Well, not really. While the style of cause catches the eye (Forstater v Python (Monty) Pictures Ltd, [2013] EWHC 1873) the judgment itself doesn't tell us anything particularly interesting about the law. It does, however, shed a few sidelights on the people who brought us the Flying Circus and its progeny. It is the progeny that were at issue in the case: Mark Forstater, the producer of the film version of Monty Python and the Holy Grail (there had been an earlier book), claimed a larger share of the income stream generated by the success of the film, including the profits of Spamalot (the hugely successful musical based on the Grail) and a smaller share of the associated expenses.
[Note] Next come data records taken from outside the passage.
Relaxed structures: CaYIr4

Biaxial strain was applied to CaYIr4 in the (001) plane. Positive strain is tensile. The atoms and the rest of the lattice relaxed, so that the only stress is the imposed one.

CaYIr4 (F-43m), relaxed in PBEsol (our DFT code):
{"group": "F-43m", "cell": {"a": 7.488}, "sites": [["Ca", "4a", 0, 0, 0], ["Ir", "16e", 0.1251, 0.1251, 0.3749], ["Y", "4d", 0.25, 0.25, 0.75]]}

CaYIr4 (F-43m), relaxed in WC (GPAW):
{"group": "F-43m", "cell": {"a": 7.503}, "sites": [["Ca", "4a", 0, 0, 0], ["Ir", "16e", 0.1251, 0.1251, 0.6251], ["Y", "4c", 0.25, 0.25, 0.25]]}

CaYIr4 (F-43m), relaxed in OFR2 (VASP):
{"group": "F-43m", "cell": {"a": 7.504}, "sites": [["Ca", "4a", 0, 0, 0], ["Ir", "16e", 0.1251, 0.1251, 0.6251], ["Y", "4c", 0.25, 0.25, 0.25]]}

CaYIr4 (F-43m), +1% biaxial strain in the (001) plane, relaxed in PBEsol (our DFT code):
{"group": "I-4m2", "cell": {"a": 5.348, "c": 7.406}, "sites": [["Ca", "2a", 0, 0, 0], ["Ir", "8i", 0, 0.25, 0.6253], ["Y", "2c", 0, 0.5, 0.25]]}

CaYIr4 (F-43m), +1% biaxial strain in the (001) plane, relaxed in r2SCAN (our DFT code):
{"group": "I-4m2", "cell": {"a": 5.379, "c": 7.448}, "sites": [["Ca", "2a", 0, 0, 0], ["Ir", "8i", 0, 0.25, 0.3747], ["Y", "2d", 0, 0.5, 0.75]]}

CaYIr4 (F-43m), +1% biaxial strain in the (001) plane, relaxed in OFR2 (VASP):
{"group": "I-4m2", "cell": {"a": 5.359, "c": 7.42}, "sites": [["Ca", "2a", 0, 0, 0], ["Ir", "8i", 0, 0.25, 0.6252], ["Y", "2c", 0, 0.5, 0.25]]}

CaYIr4 (F-43m), +1% biaxial strain in the (001) plane, relaxed in HSE06 (our DFT code):
{"group": "I-4m2", "cell": {"a": 5.365, "c": 7.432}, "sites": [["Ca", "2a", 0, 0, 0], ["Ir", "8i", 0, 0.25, 0.3747], ["Y", "2d", 0, 0.5, 0.75]]}

CaYIr4 (F-43m), +1% biaxial strain in the (001) plane, relaxed in HISS (our DFT code):
{"group": "I-4m2", "cell": {"a": 5.351, "c": 7.413}, "sites": [["Ca", "2a", 0, 0, 0], ["Ir", "8i", 0, 0.2498, 0.3744], ["Y", "2d", 0, 0.5, 0.75]]}

CaYIr4 (F-43m), +2% biaxial strain in the (001) plane, relaxed in PBEsol (our DFT code):
{"group": "I-4m2", "cell": {"a": 5.401, "c": 7.328}, "sites": [["Ca", "2a", 0, 0, 0], ["Ir", "8i", 0, 0.2497, 0.3745], ["Y", "2d", 0, 0.5, 0.75]]}

CaYIr4 (F-43m), +2% biaxial strain in the (001) plane, relaxed in r2SCAN (our DFT code):
{"group": "I-4m2", "cell": {"a": 5.433, "c": 7.369}, "sites": [["Ca", "2a", 0, 0, 0], ["Ir", "8i", 0, 0.2499, 0.3746], ["Y", "2d", 0, 0.5, 0.75]]}

CaYIr4 (F-43m), +2% biaxial strain in the (001) plane, relaxed in OFR2 (VASP):
{"group": "I-4m2", "cell": {"a": 5.412, "c": 7.34}, "sites": [["Ca", "2a", 0, 0, 0], ["Ir", "8i", 0, 0.25, 0.3748], ["Y", "2d", 0, 0.5, 0.75]]}

CaYIr4 (F-43m), +2% biaxial strain in the (001) plane, relaxed in HSE06 (our DFT code):
{"group": "I-4m2", "cell": {"a": 5.418, "c": 7.356}, "sites": [["Ca", "2a", 0, 0, 0], ["Ir", "8i", 0, 0.2497, 0.3744], ["Y", "2d", 0, 0.5, 0.75]]}

CaYIr4 (F-43m), +3% biaxial strain in the (001) plane, relaxed in PBEsol (our DFT code):
{"group": "I-4m2", "cell": {"a": 5.454, "c": 7.254}, "sites": [["Ca", "2a", 0, 0, 0], ["Ir", "8i", 0, 0.2499, 0.3747], ["Y", "2d", 0, 0.5, 0.75]]}

CaYIr4 (F-43m), +3% biaxial strain in the (001) plane, relaxed in WC (GPAW):
{"group": "I-4m2", "cell": {"a": 5.464, "c": 7.267}, "sites": [["Ca", "2a", 0, 0, 0], ["Ir", "8i", 0, 0.2501, 0.3749], ["Y", "2d", 0, 0.5, 0.75]]}

CaYIr4 (F-43m), +3% biaxial strain in the (001) plane, relaxed in r2SCAN (our DFT code):
{"group": "I-4m2", "cell": {"a": 5.486, "c": 7.293}, "sites": [["Ca", "2a", 0, 0, 0], ["Ir", "8i", 0, 0.2499, 0.3745], ["Y", "2d", 0, 0.5, 0.75]]}

CaYIr4 (F-43m), +3% biaxial strain in the (001) plane, relaxed in OFR2 (VASP):
{"group": "I-4m2", "cell": {"a": 5.465, "c": 7.264}, "sites": [["Ca", "2a", 0, 0, 0], ["Ir", "8i", 0, 0.25, 0.6253], ["Y", "2c", 0, 0.5, 0.25]]}

CaYIr4 (F-43m), +3% biaxial strain in the (001) plane, relaxed in HSE06 (our DFT code):
{"group": "I-4m2", "cell": {"a": 5.471, "c": 7.283}, "sites": [["Ca", "2a", 0, 0, 0], ["Ir", "8i", 0, 0.2504, 0.375], ["Y", "2d", 0, 0.5, 0.75]]}

CaYIr4 (F-43m), +3% biaxial strain in the (001) plane, relaxed in HISS (our DFT code):
{"group": "I-4m2", "cell": {"a": 5.457, "c": 7.261}, "sites": [["Ca", "2a", 0, 0, 0], ["Ir", "8i", 0, 0.2497, 0.6257], ["Y", "2c", 0, 0.5, 0.25]]}

CaYIr4 (F-43m), +3% biaxial strain in the (001) plane, other dimensions held, relaxed in PBEsol (our DFT code):
{"group": "I-4m2", "cell": {"a": 5.454, "c": 7.488}, "sites": [["Ca", "2a", 0, 0, 0], ["Ir", "8i", 0, 0.2501, 0.375], ["Y", "2d", 0, 0.5, 0.75]]}

CaYIr4 (F-43m), +3% biaxial strain in the (001) plane, other dimensions held, relaxed in r2SCAN (our DFT code):
{"group": "I-4m2", "cell": {"a": 5.486, "c": 7.532}, "sites": [["Ca", "2a", 0, 0, 0], ["Ir", "8i", 0, 0.2504, 0.3751], ["Y", "2d", 0, 0.5, 0.75]]}

CaYIr4 (F-43m), +3% biaxial strain in the (001) plane, other dimensions held, relaxed in OFR2 (VASP):
{"group": "I-4m2", "cell": {"a": 5.465, "c": 7.504}, "sites": [["Ca", "2a", 0, 0, 0], ["Ir", "8i", 0, 0.2503, 0.6249], ["Y", "2c", 0, 0.5, 0.25]]}

CaYIr4 (F-43m), +3% biaxial strain in the (001) plane, other dimensions held, relaxed in HSE06 (our DFT code):
{"group": "I-4m2", "cell": {"a": 5.471, "c": 7.511}, "sites": [["Ca", "2a", 0, 0, 0], ["Ir", "8i", 0, 0.2507, 0.3754], ["Y", "2d", 0, 0.5, 0.75]]}

CaYIr4 (F-43m), +3% biaxial strain in the (001) plane, other dimensions held, relaxed in HISS (our DFT code) (doubtful: this method may have relaxed the cell to another structure than the given one):
{"group": "I-4m2", "cell": {"a": 5.457, "c": 7.493}, "sites": [["Ca", "2a", 0, 0, 0], ["Ir", "8i", 0, 0.2607, 0.6147], ["Y", "2c", 0, 0.5, 0.25]]}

Norris J of the Chancery court spends most of his time sifting through the evidence of the parties, much of it recollections of what had been agreed (or not) nearly 40 years ago. In the process, we learn that Forstater was presumptuous in claiming to be a '7th Python', given that the members of the troupe 'are and were very jealous of the "brand" and very protective of their creative genius'; the Pythons were 'a soft lot and not at all business-like', by their own admission; Michael Palin was 'a balanced and trustworthy witness'; Eric Idle 'frank enough to acknowledge that he now disliked Mr Forstater' and thought him 'ungrateful'; and John Cleese having 'a way of making it sound like a headmaster being crossed by a junior pupil rather than equal partners in a business disagreeing'. Palin had at one point intended to limit Fortstater's entitlements, remarking: 'it would be in the finest traditions of Python irrationality if we gave Mark an extra 1,000 and a silver tray with some cut glass sherry glasses and told him to stop writing to us for more money. Beyond that, even I am not prepared to go. Oh, all right, some cheese straws to go with the sherry glasses.' Nevertheless, Justice Norris found for Forstater, who stands to receive some 200,000 in royalties (the precise figure to be worked out at future hearings).